> **Text provided**
=== Begin Enclosure ===
1–103. The President shall designate a Chairman and a Vice Chairman from among the members appointed by the President.
1–104. The Secretary of Commerce, with the concurrence of the Chairman, shall appoint an Executive Director.
1–2. Functions
1–201. The Council shall serve as a national advisory body on matters relating to United States export trade, including advice on the implementation of the President’s National Export Policy, which was announced on September 26, 1978. It shall, through the Secretary of Commerce, report to the President on its activities and on its recommendations for expanding United States exports.
1–202. The Council should survey and evaluate the export expansion activities of the communities represented by the membership. It should identify and examine specific problems which business, industrial, and agricultural practices may cause for export trade, and examine the needs of business, industry, and agriculture to expand their efforts. The Council should recommend specific solutions to these problems and needs.
1–203. The Council may act as liaison among the communities represented by the membership; and, may provide a forum for those communities on current and emerging problems and issues in the field of export expansion. The Council should encourage the business, industrial, and agricultural communities to enter new foreign markets and to expand existing export programs.
1–204. The Council shall provide advice on Federal plans and actions that affect export expansion policies which have an impact on those communities represented by the membership.
1–205. The Council may establish, with the concurrence of the Secretary of Commerce, an executive committee and such other subordinate committees it considers necessary for the performance of its functions. The Chairman of a subordinate committee shall be designated, with the concurrence of the Secretary of Commerce, by the Chairman of the Council from among the membership of the Council. Members of subordinate committees shall be appointed by the Secretary of Commerce.
1–3. Administrative Provisions
1–301. The Secretary of Commerce shall, to the extent permitted by law, provide the Council, including its executive and subordinate committees, with administrative and staff services, support and facilities as may be necessary for the effective performance of its functions.
1–302. Each member of the Council, including its executive and subordinate committees, who is not otherwise paid a salary by the Federal Government, shall receive no compensation from the United States by virtue of their service on the Council, but all members may receive the transportation and travel expenses, including per diem in lieu of subsistence, authorized by law (5 U.S.C. 5702 and 5703).
1–4. General Provisions
1–401. Notwithstanding the provisions of any other Executive order, the functions of the President under the Federal Advisory Committee Act (5 U.S.C. App.), except that of reporting annually to the Congress, which are applicable to the Council, shall be performed by the Secretary of Commerce in accordance with guidelines and procedures established by the Administrator of General Services.
=== End Enclosure ===
Using the provisions on the Council and export trade, answer these questions:
1. When was the President's National Export Policy announced?
2. Who appoints the members of subordinate committees?
3. Which function of the President under the Federal Advisory Committee Act is not to be performed by the Secretary of Commerce?

> **Collected data**
=== Begin Enclosure ===
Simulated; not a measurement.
{"material": "amorphous Sc₀.₈Sm₀.₂O₀.₉₁N₀.₃₉ on 4H-SiC", "family": "amorphous insulators on GaN and silicon carbide", "design": {"channel": "4H-SiC", "host": "Sc", "guest": "Sm", "share": 0.2, "nitrogen": 0.3}, "what": "one periodic stack of amorphous Sc₀.₈Sm₀.₂O₀.₉₁N₀.₃₉ and 4H-SiC(0001), with two interfaces", "formula": "Sc36Sm9C120H24N21O48Si120", "method": "Quenched from the melt with the learned potential PET-MAD, and partly relaxed in r²SCAN (our DFT code) with the channel's inner planes held. The barriers use this stack's line-up, HSE06 edges for the channel, and dielectric-dependent PBE0 edges for the vibrating glass. The channel is two mirrored halves, whose backs are capped with hydrogen and face each other across a gap.", "check_against_measurements": {"summary": "Barriers for holes were compared with 18 photoemission values from three groups, mostly of simple oxides on GaN. A change of insulator within one group's values was 0.63 eV off, against 1.03 eV for predicting no change, but among the metal oxides alone it was hardly better than predicting no change. Barriers for electrons failed the same check (1.6 eV off, no better than no change), and oxynitrides, the interface's own dipole and the other properties are unchecked.", "properties": {"barrier for holes": {"bar": "missed, with an error in a change of 0.63 eV, where 0.5 was allowed and predicting no change gives 1.03", "least_change_taken_as_resolved": "0.65 eV"}}, "failed": {"barrier for electrons": "an error in a change of 1.63 eV, against a bar of 0.50 and 1.60 for predicting no change"}}, "known_limit": "Against 12 measured cases on GaN and SiC, ten of this method's conduction edges were within about 0.8 eV, as often high as low. MgO's was about 3 eV too low, and that of an oxide of Al and Ti 1.5 eV too high. So a change in the barrier for electrons between insulators was no better than predicting none. Where our DFT code holds a lanthanide's 4f shell in the core, it uses pslibrary's PAW files with an added f projector. That projector was set by agreement with VASP, so a repeat in VASP isn't wholly independent.", "caveats": ["The learned potential treated Sm as Y. DFT has Sm with its 4f shell in the core, so the edges leave out any 4f levels.", "By our own rule, a cell is partly crystallised if its cations' strongest Bragg peak is over half a perfect crystal's. Glassy ones have 0.15 to 0.4 of it, and some lie between.", "The hybrid's gaps of these glasses can miss those of real films by about 2 eV either way. Silica's is 9.9 eV against a measured 8.9 (Afanas'ev and Stesmans, 2000), and MgO's barriers on GaN are 2.3 eV for holes and 0.1 for electrons, against a measured 1.2 and 2.8 (Supardan and colleagues, 2019)."], "quench_ps": 13.8, "partly_crystallised": false, "strongest_bragg_peak_of_the_cations": 0.246, "barriers_ev": {"electrons": -0.08, "holes": 0.753}, "r2scan_gap_at_one_k_point_ev": 1.266, "largest_force_left_ev_angstrom": 0.03, "structure_from_learned_potential": {"lattice_angstrom": [[9.228, 5.328, 0.0], [-9.228, 5.328, 0.0], [0.0, 0.0, 46.356]], "sites_fractional": [["Si", 0.0022, 0.5037, 0.5925], ["Si", 0.1659, 0.8353, 0.5913], ["Si", 0.997, 0.0016, 0.5898], ["Si", 0.1672, 0.3385, 0.5902], ["Si", 0.3347, 0.6722, 0.592], ["Si", 0.3299, 0.1663, 0.5937], ["Si", 0.4971, 0.4994, 0.591], ["Si", 0.6668, 0.8378, 0.5912], ["Si", 0.5, 0.0022, 0.5917], ["Si", 0.6656, 0.3341, 0.5911], ["Si", 0.8317, 0.6692, 0.5908], ["Si", 0.8352, 0.1693, 0.5915], ["C", 0.1673, 0.6694, 0.578], ["C", 0.3328, 0.0022, 0.5786], ["C", 0.1662, 0.1691, 0.5781], ["C", 0.3339, 0.5047, 0.5777], ["C", 0.5001, 0.8363, 0.5778], ["C", 0.4964, 0.3324, 0.5781], ["C", 0.6647, 0.6682, 0.578], ["C", 0.8321, 0.0023, 0.577], ["C", 0.6672, 0.1673, 0.578], ["C", 0.8346, 0.5032, 0.578], ["C", 0.9993, 0.8349, 0.5776], ["C", 0.9997, 0.3366, 0.5778], ["Si", 0.1668, 0.667, 0.5372], ["Si", 0.3334, 0.0007, 0.5374], ["Si", 0.1671, 0.1672, 0.5371], ["Si", 0.3335, 0.5011, 0.5369], ["Si", 0.4998, 0.8338, 0.537], ["Si", 0.4988, 0.3327, 0.5373], ["Si", 0.6662, 0.6666, 0.537], ["Si", 0.8328, 0.0005, 0.5366], ["Si", 0.6667, 0.1664, 0.5371], ["Si", 0.8338, 0.5006, 0.5372], ["Si", 0.9999, 0.8332, 0.5367], ["Si", 0.9996, 0.3339, 0.537], ["C", 0.1667, 0.5, 0.5234], ["C", 0.3333, 0.8333, 0.5234], ["C", 0.1667, 1.0, 0.5234], ["C", 0.3333, 0.3333, 0.5234], ["C", 0.5, 0.6667, 0.5234], ["C", 0.5, 0.1667, 0.5234], ["C", 0.6667, 0.5, 0.5234], ["C", 0.8333, 0.8333, 0.5234], ["C", 0.6667, 1.0, 0.5234], ["C", 0.8333, 0.3333, 0.5234], ["C", 0.0, 0.6667, 0.5234], ["C", 0.0, 0.1667, 0.5234], ["Si", 0.1667, 0.5, 0.4825], ["Si", 0.3333, 0.8333, 0.4825], ["Si", 0.1667, 1.0, 0.4825], ["Si", 0.3333, 0.3333, 0.4825], ["Si", 0.5, 0.6667, 0.4825], ["Si", 0.5, 0.1667, 0.4825], ["Si", 0.6667, 0.5, 0.4825], ["Si", 0.8333, 0.8333, 0.4825], ["Si", 0.6667, 1.0, 0.4825], ["Si", 0.8333, 0.3333, 0.4825], ["Si", 0.0, 0.6667, 0.4825], ["Si", 0.0, 0.1667, 0.4825], ["C", 0.1667, 0.6667, 0.4689], ["C", 0.3333, 0.0, 0.4689], ["C",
=== End Enclosure ===
> **Response to this task**
1. September 26, 1978.
2. The Secretary of Commerce.
3. Reporting annually to the Congress.